- [Goal of the exercise]
Answer these questions from the passage below about the founders of a new generation:
1. What is the writer's whole job for the first fund?
2. In the imagined story, where does the reader go to college, and what does the reader study there?
3. Which site does the passage call the place where all the interesting technical people spent their time?

- [Selected excerpt]
My whole job for this first fund is to bet on promising people. One of the most frequent questions I get as someone surrounded by a lot of young talent is “What makes the founders of your generation different?” While I can offer plenty of high-level platitudes, I’ve found it’s more compelling to put you in our shoes. Picture this:
You grew up online: firstly, on technical forums alongside hobbyists and retired engineers discussing how to build robotic arms for small-scale manufacturing, and secondly, on Twitter. You were always an intensely curious kid with innate talents in math and science and when your life became complicated by your parent’s divorce in grade school, you made good friends with your computer. The forums taught you a lot — leading your rabbit holes to become large-scale projects. You begin a master project that people pay attention to — financially supporting your work, commending your drive, and telling you you’re special. A deep-rooted sense grows within you that you’re destined to do something great.
It was in high school when you discovered Silicon Valley. This was a time when Facebook was already starting to become boomer, Instagram was for girls, and Twitter was where all the interesting technical people spent their time pre-retirement. Twitter externalized the culture of Silicon Valley — its ambitions, ideals, and influences — into a readable daily sitcom complete with protagonists, antagonists, and subplots. You were entranced. You made friends and a name for yourself there through a mix of proactivity, earnest curiosity, and sharing good work that captured the zeitgeist of the time. But after subsuming most of your high school experience, your master project had started to feel sour. After much cajoling from friends who know you well, you finally called the project quits and hung up your tweeting hat your senior year. You’d learned how to play the game well enough to know when you were playing the wrong one.
You go to college in Texas to study electrical engineering. You can do everything, collecting all kinds of impressive short-term jobs for yourself during the summers using thoughtful emails and DMs. You experience your first tragedy and subsequent struggle, leading you to get briefly tangled in the mess that is mental health care today. Like many of your friends, you come away from this experience with yet another reason to feel like our institutions are lying to us (“Why are we told to focus on ourselves when the only thing that worked for me was focusing less on myself and more on the people around me?”). Unlike your friends though, you remain optimistic. Your wisdom and reasons to keep going are hard-won and rooted in faith, not fact.

- [Source data]
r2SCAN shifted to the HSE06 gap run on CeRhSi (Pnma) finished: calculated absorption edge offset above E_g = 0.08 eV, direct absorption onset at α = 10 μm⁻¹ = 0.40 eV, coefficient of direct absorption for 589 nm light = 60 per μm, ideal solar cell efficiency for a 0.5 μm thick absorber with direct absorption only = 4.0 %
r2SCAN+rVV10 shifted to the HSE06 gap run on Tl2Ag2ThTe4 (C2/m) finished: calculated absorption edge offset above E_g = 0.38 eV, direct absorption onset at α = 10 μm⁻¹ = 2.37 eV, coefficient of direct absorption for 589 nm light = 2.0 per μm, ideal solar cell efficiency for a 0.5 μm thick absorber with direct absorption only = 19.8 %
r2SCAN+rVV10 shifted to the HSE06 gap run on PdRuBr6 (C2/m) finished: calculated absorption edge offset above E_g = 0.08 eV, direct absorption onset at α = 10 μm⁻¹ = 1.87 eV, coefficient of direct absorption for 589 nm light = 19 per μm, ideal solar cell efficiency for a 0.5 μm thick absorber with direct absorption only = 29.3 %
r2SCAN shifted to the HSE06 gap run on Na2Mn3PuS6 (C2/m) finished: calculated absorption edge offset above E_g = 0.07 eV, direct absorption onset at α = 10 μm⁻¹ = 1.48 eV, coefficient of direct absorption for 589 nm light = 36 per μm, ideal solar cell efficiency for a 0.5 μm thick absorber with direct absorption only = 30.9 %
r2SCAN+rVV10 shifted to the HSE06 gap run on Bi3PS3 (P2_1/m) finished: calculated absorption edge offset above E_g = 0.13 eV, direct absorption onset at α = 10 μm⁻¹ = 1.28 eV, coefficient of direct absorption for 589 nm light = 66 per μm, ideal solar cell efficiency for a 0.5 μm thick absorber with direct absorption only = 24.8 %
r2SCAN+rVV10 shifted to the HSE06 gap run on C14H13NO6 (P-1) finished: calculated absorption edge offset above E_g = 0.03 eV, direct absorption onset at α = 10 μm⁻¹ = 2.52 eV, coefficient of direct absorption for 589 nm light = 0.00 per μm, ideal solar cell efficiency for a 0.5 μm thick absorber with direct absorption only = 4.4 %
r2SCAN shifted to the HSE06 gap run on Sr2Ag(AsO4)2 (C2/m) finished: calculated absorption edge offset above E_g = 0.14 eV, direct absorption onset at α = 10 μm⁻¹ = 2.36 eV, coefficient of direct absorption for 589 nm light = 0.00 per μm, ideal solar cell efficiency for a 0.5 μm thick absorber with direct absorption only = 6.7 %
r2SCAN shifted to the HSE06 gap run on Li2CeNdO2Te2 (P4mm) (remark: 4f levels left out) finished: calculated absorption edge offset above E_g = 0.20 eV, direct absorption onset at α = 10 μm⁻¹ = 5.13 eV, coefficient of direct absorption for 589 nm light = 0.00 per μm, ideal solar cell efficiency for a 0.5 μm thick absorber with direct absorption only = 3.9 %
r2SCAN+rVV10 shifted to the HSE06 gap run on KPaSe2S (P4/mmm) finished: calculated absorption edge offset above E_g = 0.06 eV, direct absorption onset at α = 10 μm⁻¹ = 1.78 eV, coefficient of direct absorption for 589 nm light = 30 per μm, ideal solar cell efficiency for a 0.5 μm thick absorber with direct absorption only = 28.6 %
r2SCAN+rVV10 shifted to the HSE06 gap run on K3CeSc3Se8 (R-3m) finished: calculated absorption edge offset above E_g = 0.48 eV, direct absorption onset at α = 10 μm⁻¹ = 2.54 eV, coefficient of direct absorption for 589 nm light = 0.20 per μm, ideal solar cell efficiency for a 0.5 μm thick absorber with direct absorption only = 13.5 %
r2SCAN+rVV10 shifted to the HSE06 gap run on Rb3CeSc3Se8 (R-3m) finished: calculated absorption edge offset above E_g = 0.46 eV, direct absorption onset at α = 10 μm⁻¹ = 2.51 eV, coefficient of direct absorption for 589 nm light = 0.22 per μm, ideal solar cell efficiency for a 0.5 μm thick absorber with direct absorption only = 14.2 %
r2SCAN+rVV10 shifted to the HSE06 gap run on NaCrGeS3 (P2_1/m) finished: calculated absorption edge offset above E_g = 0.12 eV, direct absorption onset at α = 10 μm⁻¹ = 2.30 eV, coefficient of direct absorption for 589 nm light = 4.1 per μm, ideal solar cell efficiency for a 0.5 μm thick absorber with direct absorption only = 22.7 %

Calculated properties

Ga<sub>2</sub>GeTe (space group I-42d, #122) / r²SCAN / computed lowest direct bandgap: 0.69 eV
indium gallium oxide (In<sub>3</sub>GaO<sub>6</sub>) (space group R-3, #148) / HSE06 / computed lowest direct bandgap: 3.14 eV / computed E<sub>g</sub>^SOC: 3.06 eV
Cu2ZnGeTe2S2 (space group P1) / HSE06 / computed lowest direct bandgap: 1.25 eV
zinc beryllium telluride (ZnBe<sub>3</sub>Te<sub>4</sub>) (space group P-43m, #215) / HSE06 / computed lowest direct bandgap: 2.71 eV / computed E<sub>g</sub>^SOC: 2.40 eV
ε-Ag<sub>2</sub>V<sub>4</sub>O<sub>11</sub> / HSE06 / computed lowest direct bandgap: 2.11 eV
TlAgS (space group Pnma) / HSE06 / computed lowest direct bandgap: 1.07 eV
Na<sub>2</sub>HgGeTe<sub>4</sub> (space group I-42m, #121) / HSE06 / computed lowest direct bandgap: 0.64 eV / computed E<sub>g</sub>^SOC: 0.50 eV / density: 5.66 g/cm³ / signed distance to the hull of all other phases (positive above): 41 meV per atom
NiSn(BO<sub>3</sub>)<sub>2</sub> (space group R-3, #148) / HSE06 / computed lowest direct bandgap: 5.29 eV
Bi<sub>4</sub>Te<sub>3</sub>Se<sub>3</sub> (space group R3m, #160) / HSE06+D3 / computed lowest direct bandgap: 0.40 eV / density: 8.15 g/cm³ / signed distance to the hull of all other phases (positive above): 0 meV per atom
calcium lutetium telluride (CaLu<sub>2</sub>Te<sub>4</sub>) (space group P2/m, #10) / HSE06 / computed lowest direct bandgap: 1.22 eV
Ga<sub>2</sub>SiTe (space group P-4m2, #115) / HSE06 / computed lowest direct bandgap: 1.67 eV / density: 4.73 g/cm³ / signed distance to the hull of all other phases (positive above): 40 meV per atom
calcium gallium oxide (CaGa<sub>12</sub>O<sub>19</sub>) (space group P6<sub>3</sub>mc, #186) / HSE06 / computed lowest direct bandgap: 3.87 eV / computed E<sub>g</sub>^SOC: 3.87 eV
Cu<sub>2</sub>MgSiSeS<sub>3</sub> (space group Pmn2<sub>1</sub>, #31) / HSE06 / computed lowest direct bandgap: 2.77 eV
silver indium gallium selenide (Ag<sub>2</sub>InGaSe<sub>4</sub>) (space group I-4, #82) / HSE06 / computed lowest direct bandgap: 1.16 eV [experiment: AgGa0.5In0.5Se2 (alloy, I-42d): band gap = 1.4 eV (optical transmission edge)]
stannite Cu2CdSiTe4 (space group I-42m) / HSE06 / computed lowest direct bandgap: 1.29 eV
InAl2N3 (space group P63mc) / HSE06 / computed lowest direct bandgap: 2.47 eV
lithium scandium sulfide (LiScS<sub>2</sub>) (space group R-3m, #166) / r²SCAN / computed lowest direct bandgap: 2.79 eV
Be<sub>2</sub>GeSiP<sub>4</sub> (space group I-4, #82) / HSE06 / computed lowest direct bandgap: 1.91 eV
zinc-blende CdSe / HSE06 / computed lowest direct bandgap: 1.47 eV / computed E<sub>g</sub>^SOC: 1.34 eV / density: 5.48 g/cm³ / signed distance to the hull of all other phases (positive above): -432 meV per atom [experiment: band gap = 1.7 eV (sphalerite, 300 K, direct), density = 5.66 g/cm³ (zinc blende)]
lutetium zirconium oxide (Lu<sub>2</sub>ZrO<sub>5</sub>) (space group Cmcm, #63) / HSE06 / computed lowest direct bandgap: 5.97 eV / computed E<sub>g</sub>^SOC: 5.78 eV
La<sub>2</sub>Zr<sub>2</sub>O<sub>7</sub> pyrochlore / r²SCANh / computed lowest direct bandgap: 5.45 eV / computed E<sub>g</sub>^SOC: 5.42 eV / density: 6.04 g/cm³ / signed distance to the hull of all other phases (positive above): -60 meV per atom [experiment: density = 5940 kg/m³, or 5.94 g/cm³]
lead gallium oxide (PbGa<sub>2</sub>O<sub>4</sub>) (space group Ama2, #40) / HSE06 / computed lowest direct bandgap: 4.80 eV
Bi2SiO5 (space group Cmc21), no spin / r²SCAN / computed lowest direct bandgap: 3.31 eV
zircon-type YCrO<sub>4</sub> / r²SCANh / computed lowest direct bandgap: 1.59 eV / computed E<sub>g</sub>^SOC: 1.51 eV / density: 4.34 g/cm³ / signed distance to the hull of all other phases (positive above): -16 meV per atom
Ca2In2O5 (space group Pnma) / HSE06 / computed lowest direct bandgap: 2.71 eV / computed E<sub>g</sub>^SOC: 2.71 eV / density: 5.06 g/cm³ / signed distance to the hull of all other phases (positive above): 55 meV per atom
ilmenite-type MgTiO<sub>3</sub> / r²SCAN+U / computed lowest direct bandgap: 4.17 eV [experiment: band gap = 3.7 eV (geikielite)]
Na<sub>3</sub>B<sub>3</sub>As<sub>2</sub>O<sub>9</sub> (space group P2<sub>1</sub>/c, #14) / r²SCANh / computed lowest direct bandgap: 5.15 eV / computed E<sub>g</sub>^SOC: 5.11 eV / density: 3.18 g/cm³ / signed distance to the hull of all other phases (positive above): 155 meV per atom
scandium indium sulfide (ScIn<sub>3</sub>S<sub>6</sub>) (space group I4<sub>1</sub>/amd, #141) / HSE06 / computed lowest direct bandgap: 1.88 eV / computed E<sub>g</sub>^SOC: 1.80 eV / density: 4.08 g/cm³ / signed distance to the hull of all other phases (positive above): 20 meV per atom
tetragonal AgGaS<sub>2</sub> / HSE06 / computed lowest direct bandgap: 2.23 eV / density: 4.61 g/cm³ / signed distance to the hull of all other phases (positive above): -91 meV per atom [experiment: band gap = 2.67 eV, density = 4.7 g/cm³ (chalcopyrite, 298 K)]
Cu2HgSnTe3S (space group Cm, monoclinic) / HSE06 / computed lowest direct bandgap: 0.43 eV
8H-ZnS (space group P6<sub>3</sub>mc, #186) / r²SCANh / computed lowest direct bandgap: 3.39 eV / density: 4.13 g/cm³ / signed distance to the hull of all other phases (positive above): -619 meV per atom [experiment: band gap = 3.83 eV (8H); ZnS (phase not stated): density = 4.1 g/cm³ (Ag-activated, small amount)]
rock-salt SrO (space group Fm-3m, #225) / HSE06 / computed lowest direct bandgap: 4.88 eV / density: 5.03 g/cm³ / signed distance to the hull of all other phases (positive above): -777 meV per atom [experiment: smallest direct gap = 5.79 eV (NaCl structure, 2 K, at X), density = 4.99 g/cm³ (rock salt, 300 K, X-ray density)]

- [Reply to the task]
1. To bet on promising people.
2. College in Texas, studying electrical engineering.
3. Twitter.